In The Cinema of Camp (1978), Jack Babuscio writes that because gays and lesbians do not conform to conventional behaviours of straight, cisgender men and women, their heightened awareness of the performance of societal roles can lead to an “appreciation for disguise, impersonation [and] the projection of personality”.
This attracts us to “certain stars whose performances are highly charged with exaggerated (usually sexual) role playing”. Though Bubuscio is writing about 20th century cinema, we can certainly extend his argument into the realm of video games.
So what was it about these digital divas that enraptured my little gay mind – and over a smorgasbord of hunks no less?
Okundaye’s camp diva of choice is Nina Williams, the balletic fighter from the Tekken series, who slaps and jabs with “rhythmic, pirouetting gracefulness”.
Certainly, there is something very camp about a beautiful woman killing men twice her size through dance-like combat – sometimes in a full wedding dress.
For me, this exaggerated performance is encapsulated by the hypersexual Xenia Onnotop of GoldenEye 64, who kills men by literally squeezing the life out of them between her thighs. And don’t even get me started on Chun-Li’s side-splitting qipao and ox-horn hairstyle.
Likewise, there is something decidedly camp about Princess Zelda’s open-toed and stiletto-heeled boots – preposterous (albeit fabulous!) footwear for the battlefield.
While diva worship was doubtlessly part of my attraction to these powerful female video game characters during my youth, there was also something much deeper than mere idolisation at play.
In his 2023 essay ‘Challenging the stability of gender, sex and sexuality in video games’, Marc Ouellette argues that the act of play can be a site for queer exploration.
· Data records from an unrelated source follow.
DFT results

- Ca-Ag compound CaAg (space group P4/mmm): PW91 (remark: doubtful: the cell and its end members may not have kept one structure) enthalpy of mixing ΔH_mix with respect to pure Fm-3m calcium and Fm-3m silver -346.7 meV/atom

First-principles data

formula, symmetry, system, method, remark, maximum zone-center phonon frequency (no LO-TO splitting) [cm-1]
Pb2SnSTe2, P-3m1, -, PET-OMat-S (machine-learned potential), without LO-TO splitting, 172
Sn3Si2Ge, Imm2, -1.5% biaxial strain in the (001) plane, r²SCAN, without LO-TO splitting, 393
iridium platinum germanide (IrPtGe), F-43m, -, DFT-LDA, without LO-TO splitting, 259
calcium manganese fluoride (CaMnF6), R-3, -3% uniaxial strain along [0001], SevenNet-l3i5 (machine-learned potential), without LO-TO splitting, 596
TaZrWMo intermetallic, P4mm, -, HSE, without LO-TO splitting, 224
Hf3V2In intermetallic, Cmmm, -, r²SCAN, without LO-TO splitting, 215
CuSiAsSe, R3m, -, r²SCAN, without LO-TO splitting, 457
Hf4Co intermetallic, I4/m, at 6 GPa, SevenNet-0 (machine-learned potential), without LO-TO splitting, 131
ordered Al0.4Sc0.6N, C2/m, -, PET-MAD-S 1.6 (machine-learned potential), without LO-TO splitting, 750
SrNb2O6, C2/m, -, r²SCAN, without LO-TO splitting, 858
mercury beryllium sulfide (Hg2Be3S5), R3m, -, r²SCAN, without LO-TO splitting, 653
HgZn3SeTe3, Pmm2, -, Stillinger-Weber (force field), without LO-TO splitting, 305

Simulation summary

At the PET-OMat-S (machine-learned potential) level, Ni6Ag2Sn4BiSb (space group No. 1) shows an atomic volume of 18.1 Å³ per atom.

Video games, he writes, offer “more than just interactive versions of representations”. They also offer the player an “entry point” to practise, rehearse, prepare and repeat roles that challenge traditional expressions of sex, gender and sexuality.
This, I would argue, is the true value of what these video game divas offered me: a way of exploring my femininity that was vital to navigating my adolescence.
Certainly, there is something very camp about a beautiful woman killing men twice her size through dance-like combat – sometimes in a full wedding dress.
As an effeminate gay boy, I was often mistaken for a girl because of the way I moved, the way I spoke and the way I wore my hair.
My femininity was a source of shame – one that was readily ridiculed by the other boys my age. For me, the greatest insult that could be levelled was a simple one: “You’re a girl.”
But the women of video games offered a chance to reclaim the shameful feminine parts of me – and to kick ass while doing it.
For me, playing as these women was – and still is – a form of drag.
They allow me to be masculine and feminine simultaneously – and be celebrated for doing it. For even amongst those narrow-minded boys of my youth, a winner was a winner was a winner.
It didn’t matter if I played as Princess Peach in Mario Kart, or Sonya Blade in Mortal Kombat – so long as I won. (And, dear reader, I often did!)
Not only did I earn the respect of my peers, but each time my female avatar destroyed their male alter egos, they learned, point blank, the awesome power of playing “like a girl”.
This is why I always pick female characters. Perhaps I’m not addicted to the adrenaline rush of fast-paced video games, but to the sense of freedom that avatars, like Zelda, give me.
As RuPaul famously says, “We’re all born naked and the rest is drag.” But my drag doesn’t involve makeup, wigs or clothes.
I get into drag every time I pick up a Joy-Con controller.